Exercise 1.   Due 3 February.

1.   Give an example of a hypothesis from one of the subfields of political science. In a couple sentences, explain the hypothesis, especially the relevant causal relationships.

2.   Starting with the hypothesis just provided, select one concept contained in it and explain the concept in more detail. Provide a formal definition.

3.   Continuing with this same concept, provide an operational definition. Identify two or three of the concept's empirical manifestations. Are these empirical manifestations best treated as alternative measures of the concept, or should they be combined into a single composite measure? Are there quantitative indicators that you suspect are available for purposes of measurement? Comment on the most likely sources of measurement error in your operationalization of the concept, addressing issues of validity and reliability.

4.   Using data in one of the class datasets, construct and compute a some meaningful composite index or scale. This need not be the measure you describe in parts 2 an 3. As a "paper-and-pencil" illustration, show how the measure is computed using actual numbers for one observation. Does the result make sense for that observation? Save (but don't print) the datafile with your computed index.






Exercise 2.   Due 17 February.

1.   You may work in pairs. Create a survey consisting of 10-15 questions designed to measure opinions on a political or social issue of interest to you. Some possibilities include:

The questions should tap attitudes on a single issue, or a closely related set of issues, as well as other attitudes and demographic characteristics of the respondent that you think might be associated with those opinions. (You are not being asked to test that association in this exercise.) Adhere to the principles of good survey design.

2.   Administer the survey to 30-40 individuals. Create an SPSS datafile consisting of the responses. Each individual will be represented as a case (or line of data), with the variables (or columns) corresponding to the responses to each question in the survey. Create labels for the variables, and for each variable create labels for the values that the variable can take.

3.   Select one opinion measured by your survey and create a chart showing how that opinion is distributed over some demographic characteristic represented in your sample (e.g., income, age, education). Adhere to the principles of effective visual display of quantitative information.

4.   Along with the questionnaire, data printout, and chart, submit a brief discussion of one or more hypotheses that the survey results might be used to test.

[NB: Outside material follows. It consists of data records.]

{"formula": "monoclinic Ti2ZrHfO8", "sg": "Pm, No. 6", "case": "sheared by +1.5% between the [001] and [010] axes", "xc": "AM05", "calculated smallest valence-to-conduction band gap at the same k-point [eV]": 3.392}
{"formula": "orthorhombic ZnSiO3", "sg": "Ibam, No. 72", "case": "(100) in-plane biaxial strain of +2%", "xc": "DFT (PBEsol)", "calculated E_gap [eV]": 3.33}
{"formula": "monoclinic V2W2S5Te3", "sg": "Cm, No. 8", "case": "(100) in-plane biaxial strain of +2.4%", "xc": "PBE+D3(BJ)", "near-Fermi-level density of states (DOS, window half-width ≈ 0.4 eV) [states/eV per atom]": 0.441, "strain-induced change in total energy [meV per atom]": 12.01, "average of the two in-plane principal stresses (tension taken as positive) [GPa]": 4.289}
{"formula": "Rb2CaZnF6", "sg": "P4/mmm", "xc": "DFT (PBEsol)", "volume per atom [Å³ per atom]": 15.8}
{"formula": "monoclinic Zn4Cu", "sg": "C2/m, No. 12", "case": "under uniaxial strain of +3% in the [100] direction", "xc": "AM05", "near-Fermi-level density of states (DOS, window half-width ≈ 0.2 eV) [states/eV per atom]": 0.186}
{"formula": "RuIrCo2", "sg": "C2/m", "xc": "PET-OMat-S (machine-learned potential)", "bulk elastic modulus [GPa]": 208}
{"formula": "monoclinic Al2Ga2PAs3", "sg": "Cm, No. 8", "xc": "PBE+D4", "remark": "doubtful: it includes the strain energy of another functional's geometry", "heat of formation [eV atom⁻¹]": -0.38}
{"formula": "monoclinic AlGaSb2", "sg": "Cm, No. 8", "case": "sheared by +4.5% between the [100] and [010] axes", "xc": "PET-MAD-S 1.6 (machine-learned potential)", "strain-induced change in total energy [meV per atom]": 3.906, "shear stress [GPa]": 0.990}
{"formula": "cubic BaTiO3", "sg": "Pm-3m", "case": "-1.2% biaxial strain in the (001) plane", "experimental value": "BaTiO3 (P4mm): electron mass 6.5 m_e (n-type)", "xc": "DFT (PBE)", "m_e* [mₑ]": 0.60}
{"formula": "trigonal Co2NI", "sg": "P3m1, No. 156", "xc": "PET-OMat-S (machine-learned potential)", "elastic stiffness c44 [GPa]": 23.82, "Poisson's ratio (Hill)": 0.330, "longitudinal wave velocity of the polycrystalline aggregate [km/s]": 3.744, "polycrystalline transverse sound velocity [km/s]": 1.887, "θ_D^el [K]": 254.1}
{"formula": "Ga2AlB3N6", "sg": "P3m1", "xc": "PET-OMat-S (machine-learned potential)", "Hill shear modulus [GPa]": 131.7, "Young's modulus (Voigt–Reuss–Hill average) [GPa]": 332.9, "elastic stiffness c11 [GPa]": 379.8, "elastic stiffness c12 [GPa]": 171.6, "elastic stiffness c13 [GPa]": 97.08, "elastic stiffness c33 [GPa]": 654.8}
{"formula": "orthorhombic TiBi2ZnO6", "sg": "Amm2, No. 38", "xc": "DFT (PBE)", "heat of formation [eV atom⁻¹]": -1.77}
{"formula": "wurtzite CdSe", "sg": "P6_3mc, No. 186", "case": "under uniaxial strain of +3% in the [0001] direction, other dimensions fixed", "xc": "DFT (PBE)", "minimum optical phonon frequency ω_min at the Γ point (imaginary modes negative) [cm⁻¹]": 33.94}
{"formula": "orthorhombic SnNi2Ag", "sg": "Pmm2, No. 25", "case": "in the AgCu2Sn lattice", "xc": "DFT (PBEsol)", "mean NN distance [Å]": 2.690, "mean bond length between the Ni site and its 12 nearest neighbours [Å]": 2.786}
{"formula": "hexagonal Ni6MoNb", "sg": "P-6m2, No. 187", "xc": "SevenNet-0 (machine-learned potential)", "remark": "without LO-TO splitting", "highest-frequency Γ mode without LO–TO splitting [cm⁻¹]": 259}
{"formula": "oldhamite (CaS)", "case": "under uniaxial strain of +1% in the [001] direction", "experimental value": "unstrained CaS (cubic, Fm-3m): band gap 4.52 eV (single crystal, indirect, optical absorption)", "xc": "DFT (PBEsol)", "calculated E_gap [eV]": 2.28}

What is the most likely source of selection bias in the results you obtained?






Exercise 3.   Due 3 March.

For this assignment, use either the dataset you created in exercise 2 or apo94.sav. Select two categorical variables that you think may be related and do the following:

1.   Comment on the hypothesized relationship between them? Is this a causal relationship? Identify the dependent variable and the independent variable.

2.   Create a dummy variable for a particular response (or responses), and compute the mean of that dummy variable for two values of the independent variable. (You may select two values, or recode multiple values into just two values.) Is the difference in means statistically signficant? Does there appear to a be relationship between the two variables based on this analysis?

3.   Construct a contingency table. Here you are not restricted to a single response (or combined responses), nor are you limited to two values of the independent variable. Use your wordprocessor to create the table; do not copy and paste unedited SPSS output.

4.   Interpret the contingency table. How do the observed frequencies compare to the expected frequencies? Do the results of this analysis suggest a relationship between the variables, and is this relationship statistically significant? State the overall conclusion that you draw from this analysis. Is there support for your hypothesis?